On average, Indonesians begin “experimenting” around the age of 12. Young men take pills since these are the easiest to obtain. Groups of friends chip in to buy whatever is around to get them mabuk, or intoxicated. A strip of 20 pil koplo (stupid pills) costs a few cents—less than the price of a movie ticket. Obat gendheng (crazy drug) is mixing alcohol with lots of pills. As many have informed me, if you take 20 to 30 of anything you’ll most definitely get stoned. Mixing pills with alcohol causes aggression and many street fights begin for no reason beyond machismo, or because the user can feel no pain. Many school kids use pills prior to the street brawls that are a common “diversion” in Jakarta. Gang activity too is frequently tied to mixing drugs and fighting, as their names reveal: Lapendoz are pill-addicted young people who like to fight; Lapenz Boyz mix the potent lapen with pills; and Migraine boys are well noted for being hooked on the pain-killing drug Ponstan. Eyewitnesses claim drug-taking took place among militias prior to the murderous, destructive rampages in Jakarta in 1998 and East Timor in 1999.
In 1997 the Indonesian drug laws were revised to include a death penalty. The law has not yet been used on well-connected, big-time dealers. Rather, unwitting pawns duped into trafficking, those without “backing” from above, or money with which to buy their freedom, can receive a death sentence.
Understanding drug problems in Indonesia is complicated by the open secret that drug dealing is tied to politics and the security forces. Many police and soldiers test positive for drugs in their urine (usually Ecstasy, amphetamines, or low-grade heroin). High-ranking officers have been caught red-handed smoking SS or putauw with noted dealers. I have frequently been offered high-quality drugs by court officials and police who admit with no embarrassment that they use and sell confiscated drugs. This “official” involvement reaches right into the Suharto family palace. The former president’s grandson, Ari, and his wife, Maya, have been accused of trafficking and of using ecstasy and SS. Assorted generals and other leaders are widely recognised as providing “backing” for drug traffickers and distributors. It is no surprise that major dealers rarely get more than one year in prison—if any time at all.
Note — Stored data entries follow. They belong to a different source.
Relaxed structures: Cs3PS3

A uniaxial stress strained Cs3PS3 along [1-100]. Positive strain is tensile. Indices refer to the conventional cell of the ordered crystal (R3m). The atoms and the rest of the lattice relaxed, so that the only stress is the imposed one.

Cs3PS3 (R3m), relaxed in LDA (GPAW):
{"group": "R3m", "cell": {"a": 10.358, "c": 6.871}, "sites": [["Cs", "9b", 0.0703, 0.5351, 0.6652], ["P", "3a", 0, 0, 0.6173], ["S", "9b", 0.1087, 0.2175, 0.4988]]}

Cs3PS3 (R3m), relaxed in TM (VASP):
{"group": "R3m", "cell": {"a": 10.581, "c": 7.028}, "sites": [["Cs", "9b", 0.071, 0.5355, 0.665], ["P", "3a", 0, 0, 0.6161], ["S", "9b", 0.1066, 0.2133, 0.4995]]}

Cs3PS3 (R3m), relaxed in BLYP (SIESTA) (doubtful: it relaxed to a cell whose proportions differ from the given one's by over 8%):
{"group": "R3m", "cell": {"a": 11.83, "c": 6.979}, "sites": [["Cs", "9b", 0.0519, 0.526, 0.6685], ["P", "3a", 0, 0, 0.617], ["S", "9b", 0.0996, 0.1992, 0.4956]]}

Cs3PS3 (R3m), -1.5% uniaxial strain along [1-100], relaxed in r2SCAN (our DFT code):
{"group": "Cm", "cell": {"a": 7.802, "b": 10.942, "c": 6.609, "beta": 122.21}, "sites": [["Cs", "2a", 0.3683, 0.5, 0.2657], ["Cs", "4b", 0.0682, 0.2013, 0.8701], ["P", "2a", 0.3853, 0, 0.3836], ["S", "2a", 0.3934, 0, 0.7093], ["S", "4b", 0.0536, 0.3447, 0.3958]]}

Cs3PS3 (R3m), -1.5% uniaxial strain along [1-100], relaxed in PBEsol (our DFT code):
{"group": "Cm", "cell": {"a": 7.668, "b": 10.747, "c": 6.492, "beta": 122.15}, "sites": [["Cs", "2a", 0.3684, 0.5, 0.2672], ["Cs", "4b", 0.0683, 0.2021, 0.8699], ["P", "2a", 0.3831, 0, 0.3814], ["S", "2a", 0.3925, 0, 0.7137], ["S", "4b", 0.0549, 0.3421, 0.3942]]}

Cs3PS3 (R3m), -1.5% uniaxial strain along [1-100], relaxed in LDA (GPAW):
{"group": "Cm", "cell": {"a": 7.493, "b": 10.406, "c": 6.307, "beta": 120.84}, "sites": [["Cs", "2a", 0.3705, 0.5, 0.261], ["Cs", "4b", 0.0666, 0.1979, 0.8717], ["P", "2a", 0.3835, 0, 0.3822], ["S", "2a", 0.3899, 0, 0.7208], ["S", "4b", 0.0567, 0.3375, 0.3916]]}

Cs3PS3 (R3m), -1.5% uniaxial strain along [1-100], relaxed in TM (VASP):
{"group": "Cm", "cell": {"a": 7.659, "b": 10.627, "c": 6.445, "beta": 120.79}, "sites": [["Cs", "2a", 0.371, 0.5, 0.2607], ["Cs", "4b", 0.067, 0.1973, 0.8722], ["P", "2a", 0.3846, 0, 0.3833], ["S", "2a", 0.3911, 0, 0.7157], ["S", "4b", 0.055, 0.3406, 0.3932]]}

Cs3PS3 (R3m), -1.5% uniaxial strain along [1-100], relaxed in HSE06 (VASP):
{"group": "Cm", "cell": {"a": 7.886, "b": 11.186, "c": 6.721, "beta": 123.85}, "sites": [["Cs", "2a", 0.3662, 0.5, 0.2715], ["Cs", "4b", 0.0682, 0.2057, 0.8678], ["P", "2a", 0.385, 0, 0.3824], ["S", "2a", 0.3975, 0, 0.7034], ["S", "4b", 0.0527, 0.3492, 0.3988]]}

Cs3PS3 (R3m), -1.5% uniaxial strain along [1-100], relaxed in BLYP (SIESTA) (doubtful: it relaxed to a cell whose proportions differ from the given one's by over 8%):
{"group": "Cm", "cell": {"a": 8.287, "b": 11.942, "c": 6.988, "beta": 125.72}, "sites": [["Cs", "2a", 0.42, 0, 0.2802], ["Cs", "4b", 0.2996, 0.2852, 0.8637], ["P", "2a", 0.4921, 0.5, 0.3776], ["S", "2a", 0.298, 0, 0.7005], ["S", "4b", 0.3454, 0.3513, 0.4024]]}

Cs3PS3 (R3m), -0.75% uniaxial strain along [1-100], relaxed in r2SCAN (our DFT code):
{"group": "Cm", "cell": {"a": 7.822, "b": 10.915, "c": 6.661, "beta": 122.58}, "sites": [["Cs", "2a", 0.3681, 0.5, 0.2676], ["Cs", "4b", 0.0683, 0.201, 0.8689], ["P", "2a", 0.3849, 0, 0.3841], ["S", "2a", 0.395, 0, 0.7087], ["S", "4b", 0.0529, 0.3444, 0.3961]]}

Cs3PS3 (R3m), -0.75% uniaxial strain along [1-100], relaxed in PBEsol (our DFT code):
{"group": "Cm", "cell": {"a": 7.687, "b": 10.722, "c": 6.544, "beta": 122.52}, "sites": [["Cs", "2a", 0.3681, 0.5, 0.2689], ["Cs", "4b", 0.0686, 0.2017, 0.8687], ["P", "2a", 0.3827, 0, 0.3819], ["S", "2a", 0.3939, 0, 0.7129], ["S", "4b", 0.0543, 0.3418, 0.3947]]}

Cs3PS3 (R3m), -0.75% uniaxial strain along [1-100], relaxed in LDA (GPAW):
{"group": "Cm", "cell": {"a": 7.514, "b": 10.38, "c": 6.355, "beta": 121.22}, "sites": [["Cs", "2a", 0.3703, 0.5, 0.2629], ["Cs", "4b", 0.0668, 0.1976, 0.8708], ["P", "2a", 0.3831, 0, 0.3824], ["S", "2a", 0.3912, 0, 0.7197], ["S", "4b", 0.0561, 0.3372, 0.3919]]}

Cs3PS3 (R3m), -0.75% uniaxial strain along [1-100], relaxed in TM (VASP):
{"group": "Cm", "cell": {"a": 7.68, "b": 10.601, "c": 6.494, "beta": 121.16}, "sites": [["Cs", "2a", 0.3708, 0.5, 0.2624], ["Cs", "4b", 0.0671, 0.197, 0.8714], ["P", "2a", 0.3842, 0, 0.3836], ["S", "2a", 0.3925, 0, 0.7147], ["S", "4b", 0.0544, 0.3403, 0.3935]]}

Cs3PS3 (R3m), -0.75% uniaxial strain along [1-100], relaxed in HSE06 (VASP):
{"group": "Cm", "cell": {"a": 7.9, "b": 11.158, "c": 6.779, "beta": 124.2}, "sites": [["Cs", "2a", 0.3655, 0.5, 0.2727], ["Cs", "4b", 0.0689, 0.2049, 0.8663], ["P", "2a", 0.3844, 0, 0.3833], ["S", "2a", 0.3988, 0, 0.703], ["S", "4b", 0.052, 0.349, 0.3995]]}

Cs3PS3 (R3m), -0.75% uniaxial strain along [1-100], relaxed in BLYP (SIESTA) (doubtful: it relaxed to a cell whose proportions differ from the given one's by over 8%):
{"group": "Cm", "cell": {"a": 8.259, "b": 11.865, "c": 6.988, "beta": 124.8}, "sites": [["Cs", "2a", 0.4207, 0, 0.2792], ["Cs", "4b", 0.2922, 0.2879, 0.8593], ["P", "2a", 0.4977, 0.5, 0.3816], ["S", "2a", 0.2995, 0, 0.7032], ["S", "4b", 0.3489, 0.3509, 0.4039]]}

Cs3PS3 (R3m), +0.75% uniaxial strain along [1-100], relaxed in r2SCAN (our DFT code):
{"group": "Cm", "cell": {"a": 7.859, "b": 10.876, "c": 6.765, "beta": 123.31}, "sites": [["Cs", "2a", 0.3674, 0.5, 0.2707], ["Cs", "4b", 0.0689, 0.2003, 0.8666], ["P", "2a", 0.384, 0, 0.385], ["S", "2a", 0.3979, 0, 0.7075], ["S", "4b", 0.0516, 0.344, 0.397]]}

Cs3PS3 (R3m), +0.75% uniaxial strain along [1-100], relaxed in PBEsol (our DFT code):
{"group": "Cm", "cell": {"a": 7.724, "b": 10.685, "c": 6.645, "beta": 123.25}, "sites": [["Cs", "2a", 0.3671, 0.5, 0.2717], ["Cs", "4b", 0.0695, 0.201, 0.8665], ["P", "2a", 0.3818, 0, 0.3827], ["S", "2a", 0.3964, 0, 0.7113], ["S", "4b", 0.0531, 0.3414, 0.3959]]}

Cs3PS3 (R3m), +0.75% uniaxial strain along [1-100], relaxed in LDA (GPAW):
{"group": "Cm", "cell": {"a": 7.552, "b": 10.338, "c": 6.452, "beta": 121.96}, "sites": [["Cs", "2a", 0.3695, 0.5, 0.2661], ["Cs", "4b", 0.0676, 0.1971, 0.869], ["P", "2a", 0.3823, 0, 0.383], ["S", "2a", 0.3936, 0, 0.7176], ["S", "4b", 0.055, 0.3367, 0.3929]]}

Cs3PS3 (R3m), +0.75% uniaxial strain along [1-100], relaxed in TM (VASP):
{"group": "Cm", "cell": {"a": 7.719, "b": 10.562, "c": 6.593, "beta": 121.9}, "sites": [["Cs", "2a", 0.3703, 0.5, 0.2656], ["Cs", "4b", 0.0676, 0.1964, 0.8696], ["P", "2a", 0.3835, 0, 0.3842], ["S", "2a", 0.3952, 0, 0.7128], ["S", "4b", 0.0532, 0.3398, 0.3943]]}

Cs3PS3 (R3m), +0.75% uniaxial strain along [1-100], relaxed in HSE06 (VASP):
{"group": "Cm", "cell": {"a": 7.933, "b": 11.118, "c": 6.888, "beta": 124.9}, "sites": [["Cs", "2a", 0.3641, 0.5, 0.275], ["Cs", "4b", 0.0702, 0.204, 0.8634], ["P", "2a", 0.3833, 0, 0.3847], ["S", "2a", 0.4013, 0, 0.7022], ["S", "4b", 0.0506, 0.3486, 0.4009]]}

Cs3PS3 (R3m), +0.75% uniaxial strain along [1-100], relaxed in BLYP (SIESTA) (doubtful: it relaxed to a cell whose proportions differ from the given one's by over 8%):
{"group": "Cm", "cell": {"a": 8.248, "b": 11.789, "c": 6.969, "beta": 123.43}, "sites": [["Cs", "2a", 0.4238, 0, 0.2788], ["Cs", "4b", 0.2826, 0.2907, 0.854], ["P", "2a", 0.0044, 0, 0.3858], ["S", "2a", 0.2994, 0, 0.705], ["S", "4b", 0.3536, 0.3505, 0.4064]]}

Cs3PS3 (R3m), +1.5% uniaxial strain along [1-100], relaxed in r2SCAN (our DFT code):
{"group": "Cm", "cell": {"a": 7.876, "b": 10.857, "c": 6.817, "beta": 123.67}, "sites": [["Cs", "2a", 0.3668, 0.5, 0.272], ["Cs", "4b", 0.0695, 0.1999, 0.8654], ["P", "2a", 0.3835, 0, 0.3855], ["S", "2a", 0.3992, 0, 0.7069], ["S", "4b", 0.051, 0.3438, 0.3977]]}

Cs3PS3 (R3m), +1.5% uniaxial strain along [1-100], relaxed in PBEsol (our DFT code):
{"group": "Cm", "cell": {"a": 7.739, "b": 10.667, "c": 6.697, "beta": 123.6}, "sites": [["Cs", "2a", 0.3663, 0.5, 0.2728], ["Cs", "4b", 0.0702, 0.2005, 0.8652], ["P", "2a", 0.3813, 0, 0.3833], ["S", "2a", 0.3974, 0, 0.7106], ["S", "4b", 0.0525, 0.3412, 0.3967]]}

Cs3PS3 (R3m), +1.5% uniaxial strain along [1-100], relaxed in LDA (GPAW):
{"group": "Cm", "cell": {"a": 7.57, "b": 10.322, "c": 6.5, "beta": 122.33}, "sites": [["Cs", "2a", 0.3688, 0.5, 0.2675], ["Cs", "4b", 0.0682, 0.1967, 0.8679], ["P", "2a", 0.3818, 0, 0.3833], ["S", "2a", 0.3946, 0, 0.7167], ["S", "4b", 0.0544, 0.3365, 0.3936]]}

Cs3PS3 (R3m), +1.5% uniaxial strain along [1-100], relaxed in TM (VASP):
{"group": "Cm", "cell": {"a": 7.737, "b": 10.545, "c": 6.642, "beta": 122.27}, "sites": [["Cs", "2a", 0.3698, 0.5, 0.267], ["Cs", "4b", 0.0679, 0.1961, 0.8687], ["P", "2a", 0.383, 0, 0.3845], ["S", "2a", 0.3964, 0, 0.7119], ["S", "4b", 0.0527, 0.3397, 0.3948]]}

Cs3PS3 (R3m), +1.5% uniaxial strain along [1-100], relaxed in HSE06 (VASP):
{"group": "Cm", "cell": {"a": 7.944, "b": 11.095, "c": 6.907, "beta": 124.76}, "sites": [["Cs", "2a", 0.4127, 0, 0.2756], ["Cs", "4b", 0.2903, 0.2967, 0.8617], ["P", "2a", 0.0032, 0, 0.3858], ["S", "2a", 0.2997, 0, 0.702], ["S", "4b", 0.352, 0.3485, 0.4019]]}

Cs3PS3 (R3m), +1.5% uniaxial strain along [1-100], relaxed in BLYP (SIESTA) (doubtful: it relaxed to a cell whose proportions differ from the given one's by over 8%):
{"group": "Cm", "cell": {"a": 8.226, "b": 11.751, "c": 6.96, "beta": 122.57}, "sites": [["Cs", "2a", 0.4256, 0, 0.2779], ["Cs", "4b", 0.2756, 0.2926, 0.8505], ["P", "2a", 0.009, 0, 0.3887], ["S", "2a", 0.3005, 0, 0.7066], ["S", "4b", 0.3568, 0.3503, 0.4081]]}

Cs3PS3 (R3m), +1.5% uniaxial strain along [1-100], other dimensions held, relaxed in r2SCAN (our DFT code):
{"group": "Cm", "cell": {"a": 7.917, "b": 10.897, "c": 6.801, "beta": 123.64}, "sites": [["Cs", "2a", 0.3673, 0.5, 0.2725], ["Cs", "4b", 0.0688, 0.201, 0.8662], ["P", "2a", 0.3842, 0, 0.3847], ["S", "2a", 0.3988, 0, 0.7061], ["S", "4b", 0.0513, 0.3444, 0.3974]]}

Cs3PS3 (R3m), +1.5% uniaxial strain along [1-100], other dimensions held, relaxed in PBEsol (our DFT code):
{"group": "Cm", "cell": {"a": 7.78, "b": 10.703, "c": 6.681, "beta": 123.57}, "sites": [["Cs", "2a", 0.3669, 0.5, 0.2734], ["Cs", "4b", 0.0695, 0.2016, 0.866], ["P", "2a", 0.382, 0, 0.3825], ["S", "2a", 0.3972, 0, 0.7099], ["S", "4b", 0.0527, 0.3417, 0.3964]]}

Cs3PS3 (R3m), +1.5% uniaxial strain along [1-100], other dimensions held, relaxed in LDA (GPAW):
{"group": "Cm", "cell": {"a": 7.604, "b": 10.358, "c": 6.487, "beta": 122.29}, "sites": [["Cs", "2a", 0.3692, 0.5, 0.2679], ["Cs", "4b", 0.068, 0.1976, 0.8684], ["P", "2a", 0.3822, 0, 0.3828], ["S", "2a", 0.3942, 0, 0.7162], ["S", "4b", 0.0545, 0.3371, 0.3934]]}

Cs3PS3 (R3m), +1.5% uniaxial strain along [1-100], other dimensions held, relaxed in TM (VASP):
{"group": "Cm", "cell": {"a": 7.772, "b": 10.582, "c": 6.629, "beta": 122.23}, "sites": [["Cs", "2a", 0.3702, 0.5, 0.2669], ["Cs", "4b", 0.0676, 0.1968, 0.8692], ["P", "2a", 0.3835, 0, 0.384], ["S", "2a", 0.396, 0, 0.7116], ["S", "4b", 0.0528, 0.3402, 0.3947]]}

Cs3PS3 (R3m), +1.5% uniaxial strain along [1-100], other dimensions held, relaxed in HSE06 (VASP):
{"group": "Cm", "cell": {"a": 7.996, "b": 11.138, "c": 6.924, "beta": 125.22}, "sites": [["Cs", "2a", 0.3645, 0.5, 0.2767], ["Cs", "4b", 0.0695, 0.2047, 0.8632], ["P", "2a", 0.3838, 0, 0.3843], ["S", "2a", 0.4023, 0, 0.7007], ["S", "4b", 0.0504, 0.3489, 0.4012]]}

Cs3PS3 (R3m), +1.5% uniaxial strain along [1-100], other dimensions held, relaxed in BLYP (SIESTA) (doubtful: it relaxed to a cell whose proportions differ from the given one's by over 8%):
{"group": "Cm", "cell": {"a": 8.351, "b": 11.834, "c": 6.977, "beta": 123.85}, "sites": [["Cs", "2a", 0.4255, 0, 0.2819], ["Cs", "4b", 0.2867, 0.2884, 0.8552], ["P", "2a", 0.0006, 0, 0.3837], ["S", "2a", 0.2951, 0, 0.7022], ["S", "4b", 0.3527, 0.3508, 0.4061]]}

With official channels weak and ineffective, the Indonesian masses take the street battle against drugs into their own hands. After all, it’s their own children and safety at stake. Beginning in 1999, the public learned that drug addiction did not happen just to rich kids. Once reports hit the press that elementary school children were being lured to take “courage-building pills” and that sentences for convicted dealers were so light, a major backlash began. In 2000, the minister for youth and sport said that drug users may be dealt with through street justice, thus giving official sanction to actions outside of the law. By 2001, at crossroads and entrances to all communities, residents hung banners with slogans such as “Destroy drug users and dealers,” “Drugs: Indonesia’s number one enemy,” “Drug-Free Community,” and “Death to all Drug Users and Dealers.” In 2002, a crowd of 2,000 Jakartans took an oath “to wage war against the distribution and abuse of drugs.”
Official policy encourages citizens to take the law into their own hands and form antidrug campaigns and patrols within their community boundaries. When such patrols catch drug users or dealers, they turn them over to the police, but not before a beating. Also with the blessings of the governor, community leaders have hung photographs on public billboards of residents who have died in drug-related circumstances, as “a lesson for other residents.”
Proactive movements have widespread public support, but all take a militant stance in managing what the authorities obviously cannot. GERAM (the People’s Anti-Addiction Movement) is comprised of 400 martial-arts fighters “ready to fight to the death in the jihad against drugs.” GANAS (the Anti-Narcotics Movement) monitors court hearings and decorates the proceedings with antidrug banners. Both of these grass-roots organizations take threatening acronyms for their names: GERAM means “furious” or “raging” and GANAS means “cruel,” “wild,” “savage,” or “vicious.”
Much larger than GERAM or GANAS is GRANAT (the National Anti-Narcotics Movement), which in Indonesian means “grenade.” GRANAT was founded by Henry Yosodiningrat, a former lawyer, who spent three years attempting to help his son overcome his addiction to putauw. When his attempts failed, Henry lashed out against dealers and suppliers as a one-man army. He wrecked the homes of dealers, entering like an assassin, grabbing them, beating them black and blue, confiscating their stock, and bringing them to the police. He even ran “competitions” in the press awarding IDR500,000 (US$60) to anyone who gave information on drug dealers. Some 50 won the prize. With thousands of volunteers, GRANAT searches out drug activity and sets up posts where residents can report suspicious activity.
The most militant of all such vigilante groups are the Islamic groups. Fundamentalist Islamic forces claim the drug epidemic is caused by “an attack on freedom by the ideologies of the capitalist-secularist Western nations.” In their view, drug dealers are greedy capitalists lusting after ever-increasing profits. But drug dealing also strategically weakens a generation of young Muslims. “With damaged lifestyles, bodies, minds, intellects, and with their social skills weakened, capitalist nations can easily enslave Muslim societies in the future.” Any self-respecting Muslim, they claim, can not sit in silence and witness the destruction of the younger generation.
None of the dilemmas inherent in drug prevention—abstinence versus responsible use, drug education versus skills training, treatment versus incarceration, education versus legalization, tradition versus globalization, and especially the various methods of harm reduction—have been given serious thought in Indonesia. Instead, the lack of political will and the general state of social breakdown lead to a proliferation of excesses: emotional responses and violence on the one hand and helplessness, silence, and prayer on the other. Public dialogues emphasize the problems, never the solutions. Powerlessness prevails and no sane response to the issue is under consideration.